The resultant magnetic field is less dense that the earth's field, and so internal shielding is needed for the Hall-effect probes.

It is not an expensive transducer and fine for applications where measurement accuracy is not critical.

Along the same lines is the magnetostrictive transducer.

It is mechanically simpler than the magnetoelastic unit and relies on a premagnetised shaft proportionally changing its magnetic field when torque is applied.

Zero drift with time and temperature and the effect of adjacent magnetic fields, eg e-motors, can be a problem.

However, it is a low-cost transducer.

These two devices can provide an accuracy of around +/-1%.

Around 1999, a very large German company designed a laser system.

In essence, it is like a phase displacement system with photodiode detectors receiving light from mirrors at each end of a rotating shaft.

The reflectors are staggered to produce an offset at no load so that the differences in time intervals can represent the twist in the shaft.

About a year later, a USA institution patented a laser system design.

It differs from the German design, in as much as it uses one laser and one detector.

It examines the shaft signal over a 30 degree angle and "displays the torque as a function of angular displacement of the laser beam".

As far as I am aware, neither system has been developed into a product.

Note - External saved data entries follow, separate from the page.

Estimates, from a fitted model

Table. ML-estimated zero-frequency dielectric constant.
KH2RuS2O9: 5.9
Ag<sub>7</sub>K<sub>3</sub>O<sub>5</sub>: 8.7
Sr2EuTaO6: 28.7
PbSn<sub>0.34</sub>Ti<sub>0.66</sub>O<sub>3</sub>: 532
ScLi<sub>2</sub>Si<sub>2</sub>Sb<sub>3</sub>O<sub>14</sub>: 10.9
MgSi0.98Ge0.02N2: 9.3
NaCdSb: 23.0
FeTiTaO<sub>6</sub>: 37.9
NiZrNb2O8: 24.0
Ca3MgNb2O9: 26.6
Gd<sub>2</sub>GeSrO<sub>6</sub>: 16.2
LaCa<sub>4</sub>B<sub>3</sub>S<sub>10</sub>: 11.2
CaCd2N2: 22.2
K4IrSbO6: 8.6
Ba<sub>2</sub>SbF (R-3m, no. 166): 15.2
Ti<sub>2</sub>MnSr<sub>2</sub>O<sub>7</sub>: 34.8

9 years ago I said it would take something revolutionary to make a big impact on the torque transducer market.

Since then we have had several new designs but none of these have challenged existing products.

Some believe there is an opportunity for low-cost mass-production, but I doubt if the market is big enough for a reasonable return on investment, even if a low-cost unit (to suit all environments) could be produced.